PASSAGE>
....

Like a typical american, I played the game (to death in the 80s), didn't read the book.
What we need now is the computer game version. It can be historical, too "Class struggle (or Revolution) through the Ages". Pitch it as an educational product.
-Brad Mayer
>"Class Struggle was a 1970s board game, conceived as a socialist
>alternative to Monopoly, in which players were randomly assigned to
>different classes and moved around the board forming cross-class
>alliances, engaging in struggle, and heading for one of two mutually
>exclusive destinations: Socialism or Barbarism. The box sported a
>rather good photo-montage of Karl Marx arm-wrestling Nelson
>Rockefeller. Improbably enough, a photograph exists of Helmut Kohl
>at the 1980 Frankfurt Book Fair holding a boxed set of Klassenkampf,
>the German edition of the game" (at
><http://www.voiceoftheturtle.org/dictionary/dict_c1.shtml>).

....

EXERCISE REQUIREMENTS> According to the message about the board game Class Struggle, what were the two mutually exclusive destinations that players headed for?

RECORDED INFORMATION>
....

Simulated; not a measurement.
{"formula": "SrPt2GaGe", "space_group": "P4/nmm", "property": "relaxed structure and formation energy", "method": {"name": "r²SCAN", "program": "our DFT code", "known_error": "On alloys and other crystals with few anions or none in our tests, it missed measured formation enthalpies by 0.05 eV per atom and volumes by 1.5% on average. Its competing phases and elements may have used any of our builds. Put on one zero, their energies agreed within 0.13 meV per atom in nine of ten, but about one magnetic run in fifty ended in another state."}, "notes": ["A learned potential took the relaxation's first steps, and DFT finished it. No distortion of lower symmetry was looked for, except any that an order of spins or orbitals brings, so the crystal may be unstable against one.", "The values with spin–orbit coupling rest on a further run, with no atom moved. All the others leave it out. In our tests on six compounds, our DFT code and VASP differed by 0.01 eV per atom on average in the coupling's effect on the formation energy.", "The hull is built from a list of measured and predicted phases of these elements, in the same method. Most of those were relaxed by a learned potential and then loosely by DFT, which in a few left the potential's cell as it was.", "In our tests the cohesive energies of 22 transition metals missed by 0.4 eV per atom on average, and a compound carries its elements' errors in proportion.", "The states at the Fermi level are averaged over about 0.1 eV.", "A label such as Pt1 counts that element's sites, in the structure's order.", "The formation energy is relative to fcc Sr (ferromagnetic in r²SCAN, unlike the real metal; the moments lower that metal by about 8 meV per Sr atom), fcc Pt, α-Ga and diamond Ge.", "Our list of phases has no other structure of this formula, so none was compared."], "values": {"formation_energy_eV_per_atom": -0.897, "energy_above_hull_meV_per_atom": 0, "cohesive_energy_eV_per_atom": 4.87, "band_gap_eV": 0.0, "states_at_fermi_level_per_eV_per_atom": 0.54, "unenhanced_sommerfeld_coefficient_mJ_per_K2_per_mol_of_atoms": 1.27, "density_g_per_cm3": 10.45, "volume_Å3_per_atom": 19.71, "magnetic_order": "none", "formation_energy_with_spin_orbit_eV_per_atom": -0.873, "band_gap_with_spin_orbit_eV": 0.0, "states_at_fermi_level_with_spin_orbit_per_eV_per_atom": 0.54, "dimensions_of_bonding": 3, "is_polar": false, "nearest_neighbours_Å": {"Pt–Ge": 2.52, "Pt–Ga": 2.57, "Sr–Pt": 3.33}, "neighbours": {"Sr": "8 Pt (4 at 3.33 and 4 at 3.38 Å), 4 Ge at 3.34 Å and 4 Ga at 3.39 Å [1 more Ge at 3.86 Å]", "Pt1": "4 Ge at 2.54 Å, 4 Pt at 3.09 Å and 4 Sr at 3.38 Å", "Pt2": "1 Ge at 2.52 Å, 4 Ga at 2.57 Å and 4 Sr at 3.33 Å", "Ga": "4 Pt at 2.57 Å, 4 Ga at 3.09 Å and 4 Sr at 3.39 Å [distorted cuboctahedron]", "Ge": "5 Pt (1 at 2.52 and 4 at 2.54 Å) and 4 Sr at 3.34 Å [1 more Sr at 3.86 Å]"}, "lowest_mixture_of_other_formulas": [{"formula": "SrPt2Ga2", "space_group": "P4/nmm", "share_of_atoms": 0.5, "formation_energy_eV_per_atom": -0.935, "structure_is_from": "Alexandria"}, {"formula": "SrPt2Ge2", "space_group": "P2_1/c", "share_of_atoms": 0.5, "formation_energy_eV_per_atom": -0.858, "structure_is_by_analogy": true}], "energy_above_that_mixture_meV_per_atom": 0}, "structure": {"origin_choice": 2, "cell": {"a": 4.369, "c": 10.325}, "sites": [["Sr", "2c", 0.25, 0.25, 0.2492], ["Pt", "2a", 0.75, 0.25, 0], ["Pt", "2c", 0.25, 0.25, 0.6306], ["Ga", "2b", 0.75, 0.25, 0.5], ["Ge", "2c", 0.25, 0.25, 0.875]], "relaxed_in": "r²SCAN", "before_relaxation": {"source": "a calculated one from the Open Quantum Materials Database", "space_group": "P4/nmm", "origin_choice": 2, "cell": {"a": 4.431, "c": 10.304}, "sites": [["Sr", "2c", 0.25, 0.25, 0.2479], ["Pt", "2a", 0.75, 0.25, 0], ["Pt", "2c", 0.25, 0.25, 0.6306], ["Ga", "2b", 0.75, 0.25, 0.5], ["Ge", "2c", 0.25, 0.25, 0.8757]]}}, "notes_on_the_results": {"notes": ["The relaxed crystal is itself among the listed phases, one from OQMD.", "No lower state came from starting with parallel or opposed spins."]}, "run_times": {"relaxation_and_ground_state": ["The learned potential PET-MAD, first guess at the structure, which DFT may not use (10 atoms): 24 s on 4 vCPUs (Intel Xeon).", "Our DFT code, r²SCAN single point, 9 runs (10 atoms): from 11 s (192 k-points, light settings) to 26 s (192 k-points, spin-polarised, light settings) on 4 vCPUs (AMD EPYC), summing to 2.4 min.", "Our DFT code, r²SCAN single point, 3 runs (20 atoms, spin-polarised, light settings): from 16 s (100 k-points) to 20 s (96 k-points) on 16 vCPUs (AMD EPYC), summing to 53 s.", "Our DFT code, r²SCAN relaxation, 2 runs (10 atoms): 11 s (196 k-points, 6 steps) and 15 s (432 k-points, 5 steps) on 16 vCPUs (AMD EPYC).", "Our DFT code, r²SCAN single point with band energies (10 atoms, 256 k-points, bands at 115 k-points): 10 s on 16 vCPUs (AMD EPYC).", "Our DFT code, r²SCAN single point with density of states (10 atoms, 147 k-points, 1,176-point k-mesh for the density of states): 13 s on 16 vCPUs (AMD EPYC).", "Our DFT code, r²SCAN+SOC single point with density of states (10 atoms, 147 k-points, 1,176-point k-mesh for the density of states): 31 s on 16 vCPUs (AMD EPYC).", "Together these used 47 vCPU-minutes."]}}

....

REPLY TO THE TASK> Socialism or Barbarism.